In September of 2016, the City of McCrory Arkansas passed a Trailer-Banishment Ordinance, forbidding anyone within the city limits from residing in a mobile home or trailer worth less than $7,500. Those whose homes do not qualify must either move outside McCrory or pay fines of up to $500 per day.
Engaged couple David Waltington and Lindsey Hollaway (Equal Justice Under Law’s clients) live in McCrory. They want to begin their marriage in McCrory to be near their families and close to Lindsey’s work at the local labeling and packaging plant. Even though they live below the federal poverty line, Lindsey and David pay rent on their land and have managed to keep the trailer up to all health and safety codes. However, because they live in a trailer that is worth approximately $1,500, McCrory Police Chief, Defendant Paul Hatch, has ordered the couple to leave the county.
David and Lindsey’s only “crime” is being too poor to afford a more expensive home. McCrory’s attempt to banish its most impoverished residents is unconscionable discrimination. David and Lindsey own their own trailer, pay rent on their property, and are being forced out of their home simply because McCrory considers them undesirable. McCrory should invest in its residents rather than criminalizing poverty.
There has never been a more important moment in American history to fight against the criminalization of poverty. In a free society, there should be no place for any kind of wealth-based banishment.
Along with Little Rock law firm McMath Woods P.A., Equal Justice Under Law filed a first in its kind federal lawsuit challenging McCrory’s policy as unconstitutional. Our complaint sought an injunction from a federal court to prevent the City and the McCrory Police Chief from enforcing the ordinance. Our Class Action Complaint and TRO brief argue that the Trailer-Banishment Ordinance is unconstitutional on five grounds: (1) it violates substantive due process by infringing on residents’ fundamental right not to be forcibly expelled from their place of residence; (2) it discriminates on the basis of wealth status without any rational connection to a legitimate government interest in violation of the Equal Protection Clause; (3) it criminalizes poverty and thus violates the Constitution’s proscription against criminalization of status; (4) it violates the Eighth Amendments excessive fines clause because any fine simply for being poor is excessive; and (5) it ignores procedural due process by imposing punishment without any process whatsoever.

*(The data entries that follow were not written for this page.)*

Calculated properties

When N,N'-diisopropylformamidine adsorbed on α-cristobalite SiO2(101) with 4.9 single silanols per nm² (coverage 0.61 per nm², intact) is calculated with ωB97M-V//r2SCAN+rVV10 (remark: the same calculation in r2SCAN+rVV10 missed its lab check), the adsorption energy (negative if bound) is -1.16 eV.

We ran DFT (PBEsol) on a Σ = 13, (431)[-111] symmetrical tilt boundary in f.c.c. Rh (remark: the same calculation in r2SCAN missed its lab check) and found that its grain boundary energy is 1.766 J/m².

When surface-bound BO on silicon-terminated C54-TiSi2(111) is calculated with RPBE//rev-vdW-DF2 (remark: the same calculation in rev-vdW-DF2 missed its lab check), the formation energy (against BH3(g), H2O(g) and H2(g)) is -1.12 eV.

When HCO adsorbed on Mo(110) with an O precoverage of 6.2 nm⁻² (in-plane cell area 1.12 nm²) is calculated with rev-vdW-DF2, the net Bader charge on the adsorbate is -1.00 e, the work function change on adsorption is 0.04 eV and the highest harmonic wavenumber of the adsorbate is 2944 cm-1.

We ran LAK on r2SCAN geometries on an O atom (bonded to 2 Ga and 1 Zn; 3.80 Å from the defect) at an O vacancy (charge 0; the missing O was bonded to 3 Ga; nearest metals Ga at 1.4 Å, Ga at 1.6 Å, Ga at 2.3 Å, Ga at 3.4 Å and Zn at 3.4 Å) in amorphous gallium zinc oxide with an atomic Ga:Zn ratio of 2:1 (remark: such values missed their lab check; a learned potential made the glass) and found that its quadrupole coupling C_Q of ¹⁷O is 4.87 MHz.

When interstitial hydrogen in amorphous indium zinc oxide (In:Zn = 1:2) (charge state +1, H forms a hydroxyl on an O with two Zn neighbours (2.05, 2.10 Å) and one In (2.30 Å), nearest other O 2.44 Å from H) is calculated with r2SCAN meta-GGA (remark: a learned potential made the glass; this method's wavenumbers just missed their lab check), the harmonic O-H stretch wavenumber is 3677 cm-1, the O-H bond length is 0.969 Å and the Bader charge of H is 0.55 e.

When the gas-phase reaction HfCpCl3 + SiH3OH → Hf(OSiH3)Cl3 + CpH (second reactant: a molecular model of a lone silanol, in its smallest model; surface modeled: silica) is calculated with PW6B95-D3(BJ)//ωB97X-D3(BJ) (remark: not checked against measurements), the reaction enthalpy at 298 K is 11.5 kJ/mol.

We ran optB88-vdW//rev-vdW-DF2 on AlHF2 adsorbed on Al-terminated Al3Ta(110) (remark: the same calculation in rev-vdW-DF2 missed its lab check on binding energies) and found that its harmonic free energy of adsorption at 10 Pa (200 °C) is -0.78 eV, its harmonic free energy of adsorption at 10 Pa (300 °C) is -0.52 eV and its harmonic free energy of adsorption at 10 Pa (400 °C) is -0.26 eV.

We ran r2SCAN+rVV10//rev-vdW-DF2 on the reaction Cu(dmap)2* → Cu(dmap)* + dmap* on Al-terminated θ-CuAl2(001) precovered with 3.8 CH3 per nm² (1.83 nm² cell, dmap: 1-dimethylamino-2-propoxide) (remark: the same calculation in rev-vdW-DF2 missed its lab check on clean surfaces' barriers; the saddle has no imaginary mode on a rigid slab; the surface itself rearranges; the layer rearranges into a higher form than its reference, and a lower one may exist; the search may have missed a lower arrangement of the layer; it binds differently on the clean surface) and found that its energy of the transition state less that on the clean surface, both relative to the gas is -0.22 eV.

When a Ga atom (bonded to 5 O; 3.94 Å from the defect) at interstitial H (charge -1; as a hydroxyl; nearest metals Ga at 2.5 Å, Ga at 2.6 Å, Ga at 2.6 Å, Ga at 2.7 Å and Ga at 3.0 Å) in amorphous Ga2O3 is calculated with r2SCAN meta-GGA (remark: not checked against measurements; a learned potential made the glass; metals trap two of the electrons, and in HSE06 such forms are almost never as stable as charge +1; without the cell's charged background, about 0.2 eV higher per unit of positive charge; with the core hole its sign may differ), the initial-state Ga 1s binding-energy shift (relative to its element's mean in the defect-free film) is -0.10 eV and the initial-state Ga 1s binding-energy shift (relative to the same atom without the defect) is -0.07 eV.

We ran r2SCAN+rVV10//rev-vdW-DF2 on SiH3Br_ads → SiH2Br_ads + H_ads on silicon-terminated TaSi2(10-12) (remark: the same calculation in rev-vdW-DF2 missed its lab check; it probably has a faster way to split) and found that its activation barrier from the adsorbed reactant is 0.56 eV and its energy of the transition state relative to the gas-phase reactant is 0.21 eV.

We ran r2SCAN+rVV10 on a free-standing (110) film of 6 cation layers cut from monoclinic (P21/c) HfO2 (bare) (remark: not checked against measurements) and found that its mean cation Bader charge in cation layer 1 (counted from the surface, mean of both faces) is 2.58 e, its mean cation Bader charge in cation layer 2 (counted from the surface, mean of both faces) is 2.63 e and its mean cation Bader charge in cation layer 3 (counted from the surface, mean of both faces) is 2.64 e.

We ran rev-vdW-DF2 on cyclo[C(CHC)CH(O)CHCCHCH] adsorbed on Ru(10-11) and found that its shortest bond from adsorbate C to surface Ru is 2.05 Å, its shortest bond from adsorbate O to surface Ru is 1.97 Å, its longest C-C bond length within the adsorbate is 1.54 Å and its C-O bond length within the adsorbate is 1.42 Å.

We ran r2SCAN+rVV10 with PBEsol's Born charges and ε∞ on anatase TiO2 with 2 Sb for Ti and 2 N for O in 8 formula units (lowest arrangement found, stress-free, space group Pmm2, the ideal anatase cell's axes a ≤ b, single domain at 0 K and fixed strain) (remark: this method missed its lab check; a very soft mode makes the permittivity uncertain along one axis; functionals disagree over twofold along one direction; functionals disagree on whether it's polar; the cell is polar, so this may be a frozen ferroelectric's response) and found that its mean static permittivity is 73.4, its static permittivity along a is 49.0, its static permittivity along b is 151 and its static permittivity along c is 20.2.

We ran r2SCAN meta-GGA on H_O (one H on an O site) in amorphous In-Ga-Zn oxide with In:Ga:Zn = 1:3:2 (charge -1, H coordinated to Ga at 1.55 Å, nearest-neighbour O of H at 2.49 Å) (remark: a learned potential made the glass; this method's wavenumbers just missed their lab check) and found that its highest harmonic wavenumber of H is 1954 cm-1 and its Bader charge of H is -0.40 e.

When substitutional B at the Ti site 1.1 Å below the Si/Ti-terminated Ti5Si3(0001) surface (relaxed B position: off-site) is calculated with rev-vdW-DF2 (remark: this method missed its lab check on pure metals), the substitution energy (B taken from gaseous BH3 minus 3/2 H2, Ti returned to solid Ti) is 1.88 eV and the segregation energy (from the like site 3.8 Å deep, negative if this site is favored) is 0.02 eV.

When one Xe atom in phosphosilicate glass (P/Si molar ratio 0.125, simulated as Si32P4O74) (passing through a ring of 9 Si, 1 P and 10 O at one periodic cell's bottleneck, centred 2.3 Å from the nearest atom of the undisturbed structure, closest contact 2.79 Å between Xe of the gas and O of the glass) is calculated with r2SCAN on r2SCAN+rVV10 geometries (remark: not checked against measurements; the glass is a bond-switching model), the barrier to permeation (highest point of the easiest path through the glass, relative to the free gas) is 2.78 eV and the barrier to diffusion (highest point of the easiest path through the glass, relative to the lowest site) is 2.69 eV.

We ran ωB97M-V//ωB97X-D3(BJ) on the gas-phase dissociation tBuF → CH3CF(CH2)CH3 + H (parent molecule: tert-butyl fluoride) (remark: not checked against measurements) and found that its bond dissociation energy at 0 K is 4.38 eV.

When the reaction Al(N(CH3)2)(CH3)2* → Al(CH3)2* + N(CH3)2* on Al/Sc-terminated Al3Sc(111) is calculated with optB88-vdW//rev-vdW-DF2 (remark: this method puts whole depositions too far uphill), the reaction energy (each species adsorbed separately) is 0.25 eV.

When one boron atom incorporated on the nickel sublattice of NiSi at 5.0 Å below the Ni/Si-terminated (010) face (c > a > b cell setting) is calculated with rev-vdW-DF2 (remark: this method missed its lab check on pure metals), the substitution energy (B taken from gaseous BH3 minus 3/2 H2, Ni returned to ferromagnetic solid Ni) is 1.78 eV.

When the reaction Si-N + H2 → Si-H + H-N of one molecule with one Si-N bond in amorphous SiBCN with 8 at.% H (Si28B24N54C8H10 model) (one Si–N bond (1.97 Å, chosen for a low saddle-point energy), Si under attack 4-fold coordinated by N, leaving N shared by 1 B and 3 Si at 82°, 106° and 126° to the bond) is calculated with r2SCAN+rVV10 (remark: not checked against measurements; the glass is a bond-switching model; this glass's gap and easiest reactions may be those of defects), the energy of the molecule beside the bond before it reacts (relative to the free gas and the empty glass) is -0.12 eV.

When an O atom (bonded to 3 In and 1 Ga; 2.46 Å from the defect) at an O vacancy (charge 0; the missing O was bonded to 1 In, 2 Ga and 1 Zn; nearest metals Ga at 1.6 Å, In at 1.7 Å, Ga at 2.5 Å, Zn at 2.6 Å and In at 3.8 Å) in amorphous In-Ga-Zn oxide (In:Ga:Zn = 1:2:1) is calculated with HSE06 on r2SCAN geometries (remark: such values missed their lab check; a learned potential made the glass), the quadrupole coupling C_Q of ¹⁷O is 1.78 MHz.

When tetragonal P42/nmc HfO2 with Ba substituting 3.12% of the cation sites and charge-compensating vacancies on 1.56% of the O sites (on a (001) polar-phase template at -1% epitaxial strain, in its own energetically favored orientation, one Hf31BaO63 quasirandom configuration) is calculated with r2SCAN meta-GGA (remark: not checked against measurements; the tetragonal cell is distorted, and is tetragonal only on average), the shortest edge of the pseudocubic cell is 4.983 Å, the middle edge of the pseudocubic cell is 5.145 Å and the longest edge of the pseudocubic cell is 5.216 Å.

We ran CCSD(T)//ωB97X-D3(BJ) on the reaction PtH2(g) → PtH(g) + H(g) (remark: not checked against measurements; includes a large, rough spin-orbit shift) and found that its bond dissociation energy at 0 K is 3.13 eV.

We ran HSE06 hybrid DFT on the +2 charge state of the peroxide created when holes self-trap in amorphous 2:1:2 In-Ga-Zn oxide (within a few Å of a VBM O site (initial bond lengths: O–Zn 1.85 and 1.90 Å, O–In 2.11 Å), EF = E_CBM, vs. pristine film) (remark: a learned potential made the glass; not checked against measurements, and a related check on crystals missed; one site in one model) and found that its formation energy (charge +2) is 2.44 eV.

When an O atom (neighbours Ga at 1.82 Å (which has 4 O), In at 2.08 Å (5 O), In at 2.23 Å (6 O); 3.39 Å from the defect) at an O vacancy (charge 0; the missing O was bonded to 3 In and 1 Zn; nearest metals Zn at 1.7 Å, In at 1.8 Å, In at 2.2 Å, In at 2.6 Å and Zn at 3.5 Å) in a-In–Ga–Zn–O with cation ratio In:Ga:Zn = 2:1:1 is calculated with LAK on r2SCAN geometries (remark: such values missed their lab check; a learned potential made the glass), the quadrupole coupling C_Q of ¹⁷O is 3.75 MHz and the field-gradient asymmetry η is 0.64.

When ferroelectric orthorhombic (Pca2_1) Hf0.5Zr0.5O2(001) sandwiched between short-circuited Ni(001) electrodes (film thickness 8 cation planes, chemically ordered alloy, face-centered cubic nickel strained in-plane to match the film, atomically sharp interfaces, single-domain state, P measured from cubic fluorite) is calculated with r2SCAN+rVV10 (remark: not checked against measurements), the out-of-plane polarization in the film's middle as a share of the bulk's is 108 %.

We ran ωB97M-V without VV10//ωB97X-D3(BJ) on gaseous ZnMe(SMe) (name: (methanethiolato)(methyl)zinc) and found that its dipole moment is 1.72 D.

When cation-codoped polar orthorhombic HfO2 containing Lu (6.25% of cation sites) and Ta (6.25% of cation sites) (relaxed lattice parameters and positions (zero stress), one Hf28Lu2Ta2O64 SQS, no configurational averaging) is calculated with HSE06 hybrid DFT (remark: not checked against measurements), the lattice constant a is 5.248 Å, the lattice constant b is 5.039 Å and the lattice constant c is 5.067 Å.

We ran r2SCAN+rVV10 on perovskite SrZrO3 ((111) film at 0% biaxial strain, space group Pnma) (remark: not checked against measurements) and found that its strain energy relative to the stress-free cell is 0.5 meV per formula unit and its mean in-plane stress (positive if tensile) is 0.4 GPa.

When Si-terminated TiSi(210) (lattice constants b < c < a) with adsorbed SiBr2Cl2 is calculated with rev-vdW-DF2, the zero-point energy change on adsorption is 0.01 eV, the net Bader charge on the adsorbate is -0.13 e, the work function change on adsorption (one adsorbate per 0.97 nm²) is -0.33 eV and the highest harmonic wavenumber of the adsorbate is 576 cm-1.

When the gas-phase reaction [Mg(OiPr)2]2 → 2 Mg(OiPr)2 is calculated with a collision-limit estimate on ωB97M(2)//PBE0-D3(BJ) (remark: not checked against measurements), the log10 of an upper bound on the high-pressure rate constant in s⁻¹ (200 °C) is -11.3, the log10 of an upper bound on the high-pressure rate constant in s⁻¹ (300 °C) is -5.6 and the log10 of an upper bound on the high-pressure rate constant in s⁻¹ (400 °C) is -1.7.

Because of the lawsuit, McCrory repealed its Trailer-Banishment Ordinance and ended this discriminatory practice.
On November 28, 2017, Equal Justice Under Law finalized a settlement in the case. As part of the agreement, the City obtained a court order eliminating all of the fines the City had assessed against Mr. Watlington and has agreed to provide the plaintiffs with an additional monetary payment. In return, David and Lindsey will dismiss their lawsuit.
We will continue to fight hard to eliminate wealth-based discrimination and ensure that no city is allowed to banish people for being poor.